I have nothing against remakes and reboots. They may spark defensive arguments with my peers about who the better Spider-Man is, but the concept of rehashing classic stories has always been something I consider inevitable. First off, we love the familiar. Moreover, the universes and plotlines we go crazy for — e.g. The Avengers and X-Men — lend themselves to sequels and backstories. Remakes and reboots are not so much a product of Hollywood’s lack of originality or profit-driven greed, but rather a reflection of the evolving creativity and vision of both emerging and established artists.

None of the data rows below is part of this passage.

Simulation summary

| formula | functional | remark | result |
|---|---|---|---|
| LaOI on Bi2Se3 | r2SCAN+rVV10 | - | binding energy E_b 11.2 meV/Å^2; vdW gap width 3.60 angstrom; interface dipole energy -0.0920 eV |
| monolayer BiBrTe stacked on monolayer GeH | r2SCAN+rVV10 | - | binding energy E_b 8.04 meV/Å^2; vdW gap width 2.83 angstrom; interface dipole energy -0.0151 eV |
| monolayer ScOBr stacked on monolayer GaSe | r2SCAN+rVV10 | - | binding energy E_b 10.1 meV/Å^2; vdW gap width 3.66 angstrom; interface dipole energy -0.0129 eV |
| monolayer MoxW1−xTe2 (x = 0.5) stacked on monolayer MoS2 | r2SCAN+rVV10 | - | binding energy E_b 17.6 meV/Å^2; vdW gap width 3.63 angstrom; interface dipole energy -0.111 eV |
| SnS on WSi2N4 | r2SCAN+rVV10 | - | binding energy E_b 17.8 meV/Å^2; vdW gap width 3.42 angstrom; interface dipole energy 0.226 eV |
| monolayer MgCl2 stacked on monolayer MoTe2 | r2SCAN+rVV10 | - | binding energy E_b 11.4 meV/Å^2; vdW gap width 3.71 angstrom; interface dipole energy -0.122 eV |
| monolayer MoxW1−xSe2 (x = 0.25) stacked on monolayer Sb2Te3 | r2SCAN+rVV10 | - | binding energy E_b 15.9 meV/Å^2; vdW gap width 3.62 angstrom; interface dipole energy -0.0192 eV |
| monolayer WSi2N4 stacked on monolayer In2Se3-tet | r2SCAN+rVV10 | - | binding energy E_b 16.1 meV/Å^2; vdW gap width 3.35 angstrom; interface dipole energy -0.114 eV |
| In2Se3-oct on WS2 | r2SCAN+rVV10 | - | binding energy E_b 15.5 meV/Å^2; vdW gap width 3.44 angstrom; interface dipole energy 0.141 eV |
| MoSSe on In2Se3-oct | r2SCAN+rVV10 | - | binding energy E_b 15.5 meV/Å^2; vdW gap width 3.49 angstrom; interface dipole energy -0.234 eV |
| monolayer Ca(OH)2 stacked on monolayer MoO3 | r2SCAN+rVV10 | unreliable, as it has next to no gap | binding energy E_b 13.7 meV/Å^2; vdW gap width 1.85 angstrom |
| monolayer ZnPS3 stacked on monolayer GeS | r2SCAN+rVV10 | - | binding energy E_b 15.8 meV/Å^2; vdW gap width 3.38 angstrom; interface dipole energy -0.0974 eV |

DFT results

[SevenNet-l3i5 (machine-learned potential)] MnCoNiAl (P4mm), +0.75% shear strain between [110] and [001]: energy relative to the unstrained structure = 0.185 meV atom⁻¹, shear component of the stress tensor = 0.664 GPa
[revPBE] cubic Na2Cd3Te4 (P-43m), at 1.5 GPa: average volume per atom = 35 A^3/atom
[PET-OMat-S (machine-learned potential)] Rb2Au2I5Cl (Cm), -3% biaxial strain in the (100) plane: energy relative to the unstrained structure = 6.109 meV atom⁻¹, average in-plane stress (σ_xx + σ_yy)/2 (tensile > 0) = -0.837 GPa
[PET-MAD-S 1.6 (machine-learned potential)] trigonal ordered Sn0.375Si0.125Ge0.5 (P3m1), +2% uniaxial strain along [0001]: average volume per atom = 27 A^3/atom
[PBE] monoclinic ordered Ge0.75Si0.25O2 (P2/m), -1% biaxial strain in the (100) plane: average electron effective mass = 0.27 m_0
[PBEsol] ZnCuSi2 (Pmn21), on the lattice of CoCuSi2: avg. NN distance r_NN = 2.337 Å, mean distance between the zinc site and the 10 closest atoms = 2.508 Å
[LDA] monoclinic Li5CuCl6 (C2/m): theoretical density = 2.814 g/cm³, avg. NN distance r_NN = 2.469 Å, lattice constant a = 18.17 Å, lattice parameter b = 3.516 Å, c lattice constant = 6.082 Å, ∠(a, c) of the conventional cell = 109.2 deg
[PBEsol] orthorhombic ordered Ta0.5Nb1.5CN (Pmm2), +1% biaxial strain in the (001) plane: average volume per atom = 11 A^3/atom
[MACE-MPA-0 (machine-learned potential)] orthorhombic BiSbO2S2 (Cmmm): average volume per atom = 20 A^3/atom
[LDA] trigonal ordered NbS1.5Se0.5 (P3m1), at 1.5 GPa: average DOS within approximately ±0.2 eV of the Fermi level = 0.890 states/eV per atom
[MACE-MPA-0 (machine-learned potential)] trigonal NbTa2C2Si (P-3m1): VRH shear modulus G = 63.70 GPa, aggregate Young's modulus Y (VRH) = 170.9 GPa, stiffness matrix element C11 = 298.3 GPa, stiffness matrix element C12 = 121.0 GPa, stiffness matrix element C13 = 140.9 GPa, stiffness matrix element C33 = 222.7 GPa
[r2SCAN] monoclinic ordered Ta3.5Nb0.5CN (Pm), -3.6% biaxial strain in the (010) plane: lattice constant a = 4.723 Å, lattice parameter b = 3.187 Å, c lattice constant = 10.37 Å, theoretical density = 15.01 g/cm³, avg. NN distance r_NN = 2.107 Å, shortest C–X distance (X in the first shell) = 2.113 Å
[LDA] hexagonal ordered Si0.5Ge0.5 (P63/mmc): average DOS within approximately ±0.2 eV of the Fermi level = 0.348 states/eV per atom, average Fermi velocity = 11.69 10⁵ m/s
[PBEsol] LaFeO3 (Pm-3m), on the lattice of SrFeO3: average DOS within approximately ±0.2 eV of the Fermi level = 0.484 states/eV per atom, spin polarization around the Fermi energy = -64.69 %, largest local magnetic moment (spin contribution) = 2.363 μB [experiment: unstrained LaFeO3 (Pnma): ordered moment = 4.6 μB (for Fe)]
[PET-OMat-S (machine-learned potential)] trigonal ordered Cs0.5Li0.5Te0.25Se0.75 (P3m1), at 0.5 GPa: average volume per atom = 35 A^3/atom
[PBEsol] AlF3 (Pm-3m), +1.5% uniaxial strain along [001]: average volume per atom = 12 A^3/atom [experiment: unstrained AlF3 (R-3c): volume = 10.92 Å³/atom (diffraction)]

Simulation summary

At the PBEsol level, Sn ad-cluster of 4 atoms on Ru(0001) (minimum-energy configuration found, non-reacted with the surface) (remark: the same calculation in r2SCAN+rVV10 missed its lab check) shows a per-atom dissociation energy of the supported cluster into isolated adatoms of 0.19 eV, an E_(N−1) + E_1 − E_N (adsorbed clusters and isolated adatom) of 0.24 eV and an energy to split into supported clusters of 2 and 2 atoms of 0.38 eV.
At the PBEsol level, Si-doped polar orthorhombic Hf0.5Zr0.5O2 (Pca2₁) with Si on 6.25% of cation sites (epitaxial constraint: polar phase (111), biaxial strain -1%, orientation of lowest energy for this phase, 1 SQS, Hf15Zr15Si2O64) (remark: not checked against measurements) shows an energy difference from the polar Pca2_1 film, E − E_film(Pca2_1) of 0.0 meV per formula unit.
At the r2SCAN-D4/SMD//B3LYP-D4 with no outer waters level, the aqueous conversion of [Hf(H2O)8]⁴⁺ (square antiprismatic, singlet) to [Hf(H2O)9]⁴⁺ (tricapped trigonal prismatic, singlet) (balanced by liquid water) (remark: not checked against measurements) shows a standard Gibbs free energy change at 25 °C of 23.8 kJ mol⁻¹.
According to PBE0-D3(BJ), gaseous AlMe2Cl(NH2Me) has a permanent dipole moment of 5.67 D, an orbital energy of the HOMO of -7.11 eV, a calculated HOMO–LUMO gap of 6.35 eV, a zero-point vibrational energy (ZPVE) of 369.8 kJ mol⁻¹, a S°(298 K) of 427 J/(mol K) and a harmonic wavenumber of the most intense infrared absorption of 734 cm⁻¹.
At the r2SCAN on PBEsol geometries level, W-site Y impurity at the edge dislocation (b = 1/2⟨111⟩) in W (Im-3m, cubic) (b = 1/2⟨111⟩, ξ ∥ ⟨112⟩, (110) glide plane, defect repeated periodically every 7.7 Å along the line) (remark: this method missed its lab check) shows a defect–dislocation binding energy, positive for attraction of 2.48 eV.
At the RPBE level, an adsorbed silicon atom on the Si-terminated surface of (10-11)-oriented C40 VSi2 (top atoms rearranged into the most stable geometry found in the bulk-terminated surface cell) (remark: not checked against measurements; uses lower magnetic states in which it wasn't relaxed; this form of the face wouldn't be stable in equilibrium) shows an E_f,eff (300 °C, stoichiometric bulk reference) of 0.10 eV.
At the r2SCAN level, an O atom (bonded to 3 In and 1 Ga; 3.22 Å from the defect) at interstitial H (charge -1; as a hydroxyl; nearest metals In at 2.3 Å, Zn at 2.4 Å, In at 2.5 Å, Zn at 2.5 Å and In at 2.7 Å) in amorphous InGaZnO_x (In/Ga/Zn molar ratio 4/1/1) (remark: such values missed their lab check; a learned potential made the glass; it may ionize in a larger cell; metals trap two of the electrons, and in HSE06 such forms are almost never as stable as charge +1) shows a C_Q (e²qQ/h) of ¹⁷O of 3.03 MHz and an EFG asymmetry parameter η of 0.32.
At the CCSD(T)//ωB97X-D3(BJ) level, the gas-phase dissociation (SiF3)2O → SiF3OSiF2 + F (parent molecule: hexafluorodisiloxane) (remark: not checked against measurements) shows a BDE(0 K) of 7.10 eV.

Compound  Symmetry  Theory  Result
trigonal Sr2LaFe3O9  P-3m1  HSE06  optical dielectric constant 14.6; optical refractive index 3.82; optical birefringence 0.990; below-gap reflectance 0.342; electronic polarizability 34.1 Å³ per formula unit
monoclinic K2BeI4  P21/m  r2SCAN+rVV10  volume 38 Å³/atom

With GAM, we obtain for MgSnSSe (No. 12) an E$_{f}$ of -0.51 eV/atom.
First-principles data

Compound & Space group & System & Theory & Remark & Result \\
\hline
NpPd2Si2 & I4/mmm & (100) surface, 4.0 Å film & DFT-PBEsol & not the ground state & mean nearest-neighbour distance 2.486 Å; extent of the slab's atomic coordinates along the surface normal 2.246 Å; shortest interatomic distance 2.377 Å \\
trigonal Zr3Fe2Cu2P4 & P-3m1, no. 164 & Ta atom occupying a Zr lattice site (TaZr) (next to 6 Cu and 6 P), 1 in 9 & SOGGA11 & - & energy of substitution 2.32 eV \\
tetragonal Hf2Si & I4/mcm, no. 140 & Ga atom occupying a Hf lattice site (GaHf), 1 in 16 & r2SCAN+rVV10 & doubtful: it includes the strain energy of another functional's geometry & energy of substitution 1.89 eV \\
monoclinic Sc2Se3 & C2/c, no. 15 & neutral Sc-site vacancy (VSc) (site 1 of 2), 30-atom cell, Se-rich & DFT-PBEsol & - & defect formation energy 2.46 eV \\
tetragonal Pd4NiAl5 & P4/mmm, no. 123 & (110) slab, 8.5 Å film & SevenNet-0 (machine-learned potential) & - & γ_surf 1.06 J/m2 \\
rhombohedral SrPuO4 & R-3m, no. 166 & (11-20) slab, 3.9 Å film & LDA+U & - & valence band maximum below the vacuum level 4.86 eV \\
PtSe2Br2 & - & neutral Br vacancy in a sheet, 20-atom cell & DFT-HSE06 & doubtful & electron affinity 5.80 eV \\
orthorhombic Li2SiO3 & Cmc21, no. 36 & (110) slab, 14.0 Å film & DFT-r2SCAN & - & valence band maximum below the vacuum level 6.03 eV \\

DFT results

| Formula | Case | Method | Remark | Result |
|---|---|---|---|---|
| S substituting for Ti at the (113) twin boundary in C54 TiSi2 | one solute atom per 0.72 nm², with a the shortest axis and c the longest | RPBE | not checked against measurements; the solute relaxes over 1 Å off that site | segregation energy at the most stable site, relative to a substitutional site in bulk TiSi2 (negative = favorable segregation) -2.07 eV |
| gas-phase reaction CH3CHCH2 → CH2CH + CH3 | - | ωB97M-V//PBE0-D3(BJ) | not checked against measurements | reaction enthalpy at 298 K 426.4 kJ mol⁻¹ |
| clean monoclinic ZrO2(-111) surface | etch step (*F)3(*O)2(*OH)ZrF → the surface without it + ZrF4(g) (ZrF4 leaving; once the site has reacted with 4 HF), in-plane supercell area: 1.33 nm2 | r2SCAN+rVV10 | - | ZPE correction to the reaction energy toward the non-interacting products -0.04 eV |
| HfO2:Si (Pca2₁, Si on 6.25% of cation sites) | biaxially strained (+1%) (001) film, single Hf30Si2O64 SQS, coherent polarization reversal, O-crossing path through Pbcm (cation planes traversed) | DFT (PBEsol) | not checked against measurements; the polar phase is strongly distorted | polarization switching barrier 205.3 meV per formula unit; reaction energy of polarization switching, E_final − E_initial, without dopant rearrangement -0.9 meV per formula unit; Ps = ΔP/2 along the c axis 83.5 μC cm⁻² |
Computed values

Compound  Theory  Remark  Forward barrier E$_a$,fwd, referenced to the adsorbed reactant [eV]
splitting of adsorbed TaNBr$_2$ into adsorbed TaNBr and one bromine adatom on the nitrogen-terminated (10$\bar{1}$1) plane of epsilon-phase TaN  optB88-vdW//rev-vdW-DF2  the same calculation in rev-vdW-DF2 missed its lab check  0.38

Simulation summary

When a small hole polaron in tetragonal Ag2GaAlTe4 (#82) is calculated with r²SCAN+rVV10 (remark: no self-trapped carrier was found), the polaron self-trapping energy is 0.00 eV. We ran DFT (r2SCAN) on an alpha-TeO2(001) slab (O termination above Te, from the bulk band edges) and found that its electron affinity (EA) is 2.76 eV.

Movie and television remakes are avenues for actors to deliver fresh and unique interpretations of characters like Scarface’s Tony Montana or The Departed’s Billy Costigan. It provides an opportunity for storywriters to either add a new layer to the plotline, extend character storylines, or rewrite the earlier versions’ problematic representations. The backstory and psyche development of Norman Bates in Bates Motel, or the 2016 Ghostbusters’ correction of the original movie’s issues of representation and sexual politics are both examples of reboot virtues. Another example is Disney’s Maleficent (2014) in which the antagonist from Sleeping Beauty (1959) is given a compelling history in the film’s nuanced exploration of moral character development. Disney remakes are also often a channel for younger generations to experience classic stories that they wouldn’t have otherwise grown up with. Overall, there are hundreds of remakes that have been made and are in the works. The question is, will they ever compare?
Maybe — but maybe not. You can never fully compare a remake to the original film simply because they were created based on different interpretations and produced during different eras. Films, just like works of literature, can be interpreted in myriad ways. There is no definitive perspective on art because what we regard as progressive or exceptional today may change drastically in 20 years. If artists were only allowed one lens for interpreting a film, creativity would never flourish and the imagination would never be challenged. Remake culture therefore fosters inventiveness and innovation. It sparks conversations amongst fanatics and critics alike. It recognizes the idea that entertainment is evolving past stereotypical storylines and tropes.
Yes, remakes and reboots will always have polarizing responses. The debate of whether or not they are considered sacrilege to the original films is never-ending and cyclical. Yet we need to ask ourselves what morals, lessons, or issues arise when watching these films. We need to differentiate artistic vision from racist or sexist representations. We need to correct and debunk outdated views on gender and race. We need to bring classic stories like Disney’s to younger generations, but with a progressive voice. Ultimately, it’s not about being faithful to the original narrative or keeping a beloved story untouched and placed on a pedestal. Rather, it is the lessons, morals, and challenges we take from these films as critical film viewers that matter.